3.6.2 Designing a Heuristic Function

An admissible heuristic is a non-negative function h of nodes, where h(n) is never greater than the actual cost of the shortest path from node n to a goal. The standard way to construct a heuristic function is to find a solution to a simpler problem, which is one with fewer constraints. A problem with fewer constraints is often easier to solve (and sometimes trivial to solve).
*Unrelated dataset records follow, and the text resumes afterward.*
Machine-learning estimates, not calculations

Formula & Symmetry & System & Functional & Result \\
\hline
4H-silicon carbide & P6$_3$mc, no. 186 & nearest-neighbor $\mathrm{Mo_{Si}}$–$\mathrm{Y_{Si}}$ pair & surrogate HSE & binding energy (positive if they attract) (Mo_Si(0) + Y_Si(-1) → Mo_Si–Y_Si(-1)) 0.18 eV \\
theta-Al2O3 & C2/m & vacancy of O next to interstitial K & surrogate HSE & binding energy (positive if they attract) (v_O(-1) + K_i(+1) → v_O–K_i(0)) 1.59 eV \\
baddeleyite-type hafnium oxide & - & nearest-neighbor $\mathrm{Fe_{Hf}}$–$\mathrm{Ta_{Hf}}$ pair & ML-predicted HSE & binding energy (positive if they attract) (Fe_Hf(-2) + Ta_Hf(-1) → Fe_Hf–Ta_Hf(-3)) -0.25 eV \\
silicon & - & nearest-neighbor $\mathrm{Co_{i}}$–$\mathrm{O_{i}}$ pair & ML-HSE & binding energy (positive if they attract) (between neutral defects) 0.39 eV \\
gallium arsenide & - & nearest-neighbor $\mathrm{Cl_{As}}$–$\mathrm{Nb_{Ga}}$ pair & ML-HSE & binding energy (positive if they attract) (between neutral defects) 0.77 eV \\
zinc blende boron nitride & - & Ga incorporated on the B sublattice paired with the vanadium interstitial & ML-estimated HSE & binding energy (positive if they attract) (Fermi level at the conduction band's bottom) 1.56 eV \\
ordered Hf$_{0.5}$Zr$_{0.5}$O$_2$ & Pc, no. 7 & nearest-neighbor $\mathrm{Fe_{Hf}}$–$\mathrm{H_{i}}$ pair, an ordered alloy & estimated HSE & binding energy (positive if they attract) (Fermi level at the conduction band's bottom) -0.03 eV \\
gallium nitride & - & nearest-neighbor $\mathrm{Ga_{i}}$–$\mathrm{Li_{i}}$ pair & surrogate HSE & binding energy (positive if they attract) (between neutral defects) 0.39 eV \\
aluminum nitride & - & nearest-neighbor $\mathrm{Cl_{N}}$–$\mathrm{Hf_{Al}}$ pair & ML-predicted HSE & binding energy (positive if they attract) (between neutral defects) 1.22 eV \\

An optimal solution to the simpler problem cannot have a higher cost than an optimal solution to the full problem because any solution to the full problem is a solution to the simpler problem.

In many spatial problems where the cost is distance and the solution is constrained to go via predefined arcs (e.g., road segments), the straight-line Euclidean distance between two nodes is an admissible heuristic because it is the solution to the simpler problem where the agent is not constrained to go via the arcs.

For many problems one can design a better heuristic function, as in the following examples.

Example 3.17.

Consider the delivery robot of Example 3.3, where the state space includes the parcels to be delivered. Suppose the cost function is the total distance traveled by the robot to deliver all the parcels. If the robot could carry multiple parcels, one possible heuristic function is the maximum of (a) and (b):

  1. 1.

    the maximum delivery distance for any of the parcels that are not at their destination and not being carried, where the delivery distance of a parcel is the distance to that parcel’s location plus the distance from that parcel’s location to its destination

  2. 2.

    the distance to the furthest destination for the parcels being carried.

This is not an overestimate because it is a solution to the simpler problem which is to ignore that it cannot travel though walls, and to ignore all but the most difficult parcel. Note that a maximum is appropriate here because the agent has to both deliver the parcels it is carrying and go to the parcels it is not carrying and deliver them to their destinations.

If the robot could only carry one parcel, one possible heuristic function is the sum of the distances that the parcels must be carried plus the distance to the closest parcel. Note that the reference to the closest parcel does not imply that the robot will deliver the closest parcel first, but is needed to guarantee that the heuristic is admissible.

Example 3.18.

In route planning of Example 3.1, when minimizing time, a heuristic could use the straight-line distance from the current location to the goal divided by the maximum speed – assuming the user could drive straight to the destination at top speed.

A more sophisticated heuristic may take into account the different maximum speeds on highways and local roads. One admissible heuristic is the minimum of (a) and (b):

  1. 1.

    the estimated minimum time required to drive straight to the destination on slower local roads

  2. 2.

    the minimum time required to drive to a highway on slow roads, then drive on highways to a location close to the destination, then drive on local roads to the destination.

The minimum is appropriate here because the agent can go via highways or local roads, whichever is quicker.

In the above examples, determining the heuristic did not involve search. Once the problem is simplified, it could be solved using search, which should be simpler than the original problem. Note the simpler search problem needs to be solved multiple times, even perhaps for all nodes. It is often useful to cache these results into a pattern database that maps the nodes of the simpler problem into the heuristic value. In the simpler problem, there are often fewer nodes, and so multiple original nodes are mapped into a single simpler node, so this may be feasible.